◆ About this exercise:
Your answer should be the lines below from the one holding "CaLaSi₂(001) [Cmcm], t_film" through the one holding "monoclinic CdHgMgO4Sn (Cm)", copied exactly and with nothing else.

◆ The records:
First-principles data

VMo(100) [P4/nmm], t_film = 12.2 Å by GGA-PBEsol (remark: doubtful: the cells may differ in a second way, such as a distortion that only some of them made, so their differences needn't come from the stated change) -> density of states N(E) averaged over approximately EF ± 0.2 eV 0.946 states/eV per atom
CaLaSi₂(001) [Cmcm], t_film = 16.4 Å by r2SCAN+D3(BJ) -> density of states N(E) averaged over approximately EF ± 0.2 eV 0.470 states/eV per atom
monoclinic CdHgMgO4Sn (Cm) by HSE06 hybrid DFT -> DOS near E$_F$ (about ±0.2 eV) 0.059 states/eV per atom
--
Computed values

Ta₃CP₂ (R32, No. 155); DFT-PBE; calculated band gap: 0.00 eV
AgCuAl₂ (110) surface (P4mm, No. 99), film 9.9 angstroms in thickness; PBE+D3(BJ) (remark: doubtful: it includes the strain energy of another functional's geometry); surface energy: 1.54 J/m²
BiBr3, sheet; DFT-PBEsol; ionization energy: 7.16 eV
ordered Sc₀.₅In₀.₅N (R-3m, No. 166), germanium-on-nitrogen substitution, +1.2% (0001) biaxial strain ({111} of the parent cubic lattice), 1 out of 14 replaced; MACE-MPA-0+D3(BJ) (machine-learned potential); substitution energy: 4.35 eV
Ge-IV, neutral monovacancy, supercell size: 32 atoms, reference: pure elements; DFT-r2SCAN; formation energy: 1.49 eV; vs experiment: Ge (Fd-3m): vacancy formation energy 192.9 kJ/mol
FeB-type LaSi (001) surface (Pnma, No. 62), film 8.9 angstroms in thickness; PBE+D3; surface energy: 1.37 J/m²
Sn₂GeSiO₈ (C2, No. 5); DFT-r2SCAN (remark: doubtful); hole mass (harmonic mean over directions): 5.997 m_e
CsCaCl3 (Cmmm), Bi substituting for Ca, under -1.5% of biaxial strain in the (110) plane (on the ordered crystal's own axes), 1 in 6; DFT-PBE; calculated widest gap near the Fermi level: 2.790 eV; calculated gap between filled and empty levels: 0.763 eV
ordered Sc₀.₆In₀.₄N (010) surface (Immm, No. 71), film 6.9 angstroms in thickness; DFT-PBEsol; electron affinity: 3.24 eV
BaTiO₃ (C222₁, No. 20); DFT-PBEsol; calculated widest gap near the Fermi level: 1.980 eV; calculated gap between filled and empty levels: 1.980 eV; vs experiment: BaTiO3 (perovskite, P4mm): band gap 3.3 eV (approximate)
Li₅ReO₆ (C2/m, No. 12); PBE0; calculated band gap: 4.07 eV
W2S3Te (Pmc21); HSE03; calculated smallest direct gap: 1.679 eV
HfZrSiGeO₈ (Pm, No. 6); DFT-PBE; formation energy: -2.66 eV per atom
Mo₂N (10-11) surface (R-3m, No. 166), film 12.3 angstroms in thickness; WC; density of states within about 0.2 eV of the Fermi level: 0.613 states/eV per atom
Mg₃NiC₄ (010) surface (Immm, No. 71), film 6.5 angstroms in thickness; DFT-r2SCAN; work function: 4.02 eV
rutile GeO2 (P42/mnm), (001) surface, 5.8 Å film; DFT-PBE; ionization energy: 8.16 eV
...
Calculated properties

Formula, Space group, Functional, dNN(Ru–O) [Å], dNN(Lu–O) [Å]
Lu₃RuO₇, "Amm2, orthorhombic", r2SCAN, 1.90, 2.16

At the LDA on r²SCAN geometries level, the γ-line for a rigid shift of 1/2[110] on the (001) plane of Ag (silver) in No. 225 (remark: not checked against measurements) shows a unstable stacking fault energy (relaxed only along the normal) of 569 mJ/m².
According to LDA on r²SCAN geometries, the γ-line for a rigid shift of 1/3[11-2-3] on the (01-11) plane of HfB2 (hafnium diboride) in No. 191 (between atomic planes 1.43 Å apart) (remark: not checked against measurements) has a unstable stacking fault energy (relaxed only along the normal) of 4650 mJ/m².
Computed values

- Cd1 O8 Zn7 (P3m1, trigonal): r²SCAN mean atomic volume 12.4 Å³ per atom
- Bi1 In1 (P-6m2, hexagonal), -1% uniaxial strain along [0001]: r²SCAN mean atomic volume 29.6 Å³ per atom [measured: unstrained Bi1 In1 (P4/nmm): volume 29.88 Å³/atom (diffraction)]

◆ Answer to this problem:
CaLaSi₂(001) [Cmcm], t_film = 16.4 Å by r2SCAN+D3(BJ) -> density of states N(E) averaged over approximately EF ± 0.2 eV 0.470 states/eV per atom
monoclinic CdHgMgO4Sn (Cm) by HSE06 hybrid DFT -> DOS near E$_F$ (about ±0.2 eV) 0.059 states/eV per atom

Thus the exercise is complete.